Posted by BenzuJK in Building Construction on August 7, 2012

**Stepwise procedure for calculating Moment of resistance and compressive stresses in steel and concrete**

**While we proceed with the article series for “Doubly reinforced sections”, I would like to categorize the problems into different types. This will make your understanding of the concept better and concrete. I recommend that you practice enough to be able to understand and confidently solve the problems. This will also help you in real time when you would get into practice.**

#### In our article series for doubly reinforced sections, we have covered the following:

What are doubly reinforced sections?

Methods for determining Neutral Axis?

Solved numerical examples for determining Neutral Axis

Numerical examples for practice (Find Neutral axis)

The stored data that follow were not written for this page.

DFT results

When the gadolinium yttrium nitride GdY2N3 (P-3m1) is calculated with DFT-r2SCAN, the CBM effective mass is 0.17 m_0. When FrGdGeS4 (P212121) is calculated with r2SCAN+rVV10, the net magnetization is 0.00 μ_B/atom.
Calculated properties

1. LaSb3 [Pm-3m]: DFT-PBE enthalpy of formation -0.61 eV atom⁻¹
2. C3H [P63/mcm]: DFT-r2SCAN enthalpy of formation 0.06 eV atom⁻¹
First-principles data

r2SCAN+SOC run on zinc-blende gallium bismuthide (space group F-43m, no. 216), tin replacing bismuth, site fraction 1/16 finished: density of states within about 0.4 eV of the Fermi level = 0.109 states/eV per atom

HSEsol predicts that the (110) surface of Sb2OS2 [Cmc21] (7.4 Å film) has an electron affinity (EA) of 3.51 eV.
Calculated properties

interstitial Rb in a-SiN:H with 20 at.% H, charge +1, Fermi level at mid-gap, mean over cells' lowest sites
functional: PBEsol on r2SCAN geometries
remark: not checked against measurements; the glass is a bond-switching model; the guest binds to a flaw of the glass in some cells
solution energy with respect to elemental bulk Rb: -0.93 eV
solution energy relative to a free Rb atom: -1.76 eV

Ti-substituted Pca2₁ ZrO2, 6.25% of cation sites, clamped to the polar phase's (111) plane at -3% biaxial strain, in its own lowest orientation, one quasi-random Zr30Ti2O64 cell
functional: DFT-r2SCAN
remark: not checked against measurements
theoretical Eg (counting any defect levels): 3.48 eV

free-standing (101) slab of polar orthorhombic (Pca21) ZrO2 with 4 cation layers, polar axis c, with 1 × (OH⁻ added on the positive face and H⁺ added on the negative face) per 37 Å² cell
functional: r2SCAN+rVV10
remark: not checked against measurements
mean d(M–O_2c) at the P⁺ surface: 2.03 Å
mean net Bader charge of O coordinated to 2 metal atoms at the positive polar face: -1.28 e
mean d(M–O_3c) at the P⁺ surface: 2.17 Å
mean net Bader charge of O coordinated to 3 metal atoms at the positive polar face: -1.33 e
avg. OH–cation bond length (CN 2, positive polar face): 2.22 Å
average Bader charge of OH coordinated to 2 cations on the positively polarized surface: -0.71 e

indium-doped ZrO2, monoclinic P21/c polymorph, 6.25% cation-site substitution, 1.56% of O sites vacant as compensation, clamped to the polar phase's (001) plane at 0% biaxial strain, in its own lowest orientation, one quasi-random Zr30In2O63 cell
functional: HSE06 on r2SCAN+rVV10 geometries
remark: not checked against measurements
theoretical Eg (counting any defect levels): 4.91 eV

a-InGaZnO4 (low density, 5.24 g/cc), O atom (bonded to 1 In and 2 Ga; 2.97 Å from the defect) at an O vacancy (charge +2; the missing O was bonded to 2 Ga and 1 Zn; nearest metals Zn at 1.7 Å, Ga at 2.6 Å, Ga at 2.8 Å, Ga at 3.6 Å and Ga at 3.7 Å)
functional: HSE06 on r2SCAN geometries
remark: such values missed their lab check; a learned potential made the glass; includes a lasting rearrangement of the glass
¹⁷O QCC (C_Q): 6.14 MHz

otherwise H-covered Si(110), reaction GeCl2(g) → GeCl2* (addition to dangling bonds; the Ge atom bridges the two sites) at two bonded surface atoms (bare Ge and bare Ge), 1.25 nm² cell
functional: transition-state theory on HSE06-D3(BJ)//r2SCAN+rVV10 with a ωB97M-V cluster correction
remark: r2SCAN+rVV10 missed its lab check on barriers; a barrierless path may exist
log10 of the reaction rate per free site in s⁻¹ from the gas at 1 Torr and 600 °C: 4.0
log10 of the reaction rate per free site in s⁻¹ from the gas at 1 Torr and 800 °C: 3.6
log10 of the reaction rate per free site in s⁻¹ from the gas at 1 Torr and 1000 °C: 3.3
log10 of the rate constant in s⁻¹ from the adsorbed state at 400 °C: 10.7
log10 of the rate constant in s⁻¹ from the adsorbed state at 600 °C: 11.1
log10 of the rate constant in s⁻¹ from the adsorbed state at 800 °C: 11.3

C absorbed interstitially just under the Al-terminated RuAl(100) surface, 1.4 C atoms/nm², most stable site up to 2.15 Å deep
functional: rev-vdW-DF2
C height above the topmost atoms of the clean surface: -1.09 Å
shortest C–Al distance: 2.00 Å
shortest C–Ru distance: 2.04 Å
QTAIM charge of C: -1.52 e

isolated Cd⁰–Hg⁰ atom pair, lowest electronic state found, relative to the separate atoms
functional: scalar-relativistic PBE0
remark: not checked against measurements
interaction energy at a separation of 2.6 Å: 0.426 eV
interaction energy at a separation of 2.8 Å: 0.155 eV
interaction energy at a separation of 3 Å: 0.033 eV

Calculated properties

CdSnGe2O6 in R3, on the lattice of MgSnGe2O6; HSE06; calculated electronic band gap 2.7 eV
t-HfO2; DD-r2SCANH+SOC; calculated smallest direct gap 7.221 eV; vs experimental value: HfO2 (phase not stated): smallest direct gap 5.9 eV
Ti2TaNbGe2 in P-4m2; PET-MAD-S 1.6 (machine-learned potential) (remark: without LO-TO splitting); maximum zone-center phonon frequency (no LO-TO splitting) 276 1/cm
Ga2Al3O8 in C2/m, -1% biaxial strain parallel to (010); r2SCAN; calculated electronic band gap 0.0 eV
CaPdAl6 in P4/mmm, -2.4% biaxial strain in the (001) plane; vdW-DF-cx (remark: doubtful); energy relative to the unstrained structure 6.646 meV/atom
YScIn2N4 in P2/m; PBEsol; low-frequency dielectric constant 48
MgLaAuGe2 in I-4m2; r2SCAN; bulk resistivity at room temperature 94 μΩ·cm
Sc2AuCu in Fm-3m; SCAN; D(E) averaged from about 0.2 eV below to about 0.2 eV above E_F 0.578 states/eV per atom; average Fermi velocity 5.135 10⁵ m/s
Ga3Al3P4Bi2 in Pmm2; PBEsol; Debye temperature derived from elastic moduli 315.9 K
KB3S5 in P1, +2.4% strain along the [010] axis, no transverse cell relaxation; HSE06; calculated smallest direct gap 3.655 eV; energy relative to the unstrained structure 5.028 meV/atom; longitudinal stress in uniaxial tension (+) or compression (−) 3.065 GPa
ScCu3Al2O6 in P-3m1; PBEsol; enthalpy of formation -2.2 eV per atom
PtZn2 in P-3m1; AM05; calculated electronic band gap 0.0 eV
AgPdP in F-43m; HSE06; D(E) averaged from about 0.2 eV below to about 0.2 eV above E_F 0.428 states/eV per atom; average Fermi velocity 9.280 10⁵ m/s
cubic perovskite CsMgCl3 in Pm-3m; SevenNet-0 (machine-learned potential); enthalpy of formation -2.0 eV per atom
Zr2CrMnFe2 in C2/m; PBEsol; enthalpy of formation -0.2 eV per atom
NbV3Au2 in P-1; PBEsol; bulk modulus 189 GPa
In4S2Te3Se in P1, +1% biaxial strain in the (010) plane; r2SCAN; volume per atom 33 Å³/atom
zincblende CdSe, +3% strain along the [111] axis, no transverse cell relaxation; HSE06; calculated electronic band gap 1.4 eV; vs experimental value: unstrained CdSe (sphalerite, F-43m): band gap 1.7 eV (300 K, direct)
Ir2Ni in Immm; HSE06; D(E) averaged from about 0.2 eV below to about 0.2 eV above E_F 0.751 states/eV per atom; average Fermi velocity 5.506 10⁵ m/s
ZrSiC2 in Pmn21; PBEsol; volume per atom 11 Å³/atom
Ti2Ge3C5 in P3m1; PET-MAD-S 1.6 (machine-learned potential) (remark: without LO-TO splitting); maximum zone-center phonon frequency (no LO-TO splitting) 755 1/cm
SrInGaSnO6 in R3, at the lattice parameters of SrAlInSnO6; PBEsol; lowest optical phonon frequency at Γ (imaginary shown as negative) 129.6 1/cm; ε_∞ (isotropic average) 4.488; static refractive index n(0) averaged over directions 2.119; Δn (n_e − n_o) -0.029
SrCuAgPbSSe3 in P1; PBEsol (remark: without LO-TO splitting); maximum zone-center phonon frequency (no LO-TO splitting) 317 1/cm
Sb2SnSe5 in P1, -1.6% biaxial strain parallel to (001); r2SCAN+D3(BJ); longest Sn–X distance (X = first-shell neighbor) 2.564 Å; strain perpendicular to the (001) plane 1.198 %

Methods for calculating Moment of Resistance

Numerical example for calculating Moment of resistance

Types of problems in Doubly reinforced sections

Determining stresses in steel and concrete

Numerical example | Stresses in steel and concrete

**Also check out: “Singly reinforced Sections” article series.**

**So let’s begin with different types of problems for “Doubly reinforced sections”.**

#### Problem type 1

**To find Moment of resistance (Mr)**

**In a problem where we have to find Mr, specific data is given so that you could calculate the Moment of resistance. The following data will be given in the problem. I suggest that you make notes of the points below.**

Breadth of the beam = b

Effective depth of the beam = d

Area of tensile steel = Ast

Area of compressive steel = Asc

Permissible stress in concrete = σcbc

Permissible stress in steel = σst

Modular ratio = m

#### Four – step procedure to solving the problem:

**Step one:**

**Find x _{c} by the following formula,**

σ_{cbc}/ (σ_{st}/m) = x_{c}/(d-x_{c})

**Step two:**

Find x using the following formula,

bxx/2 + (1.5m – 1)Asc (x – d’) = m Ast (d – x)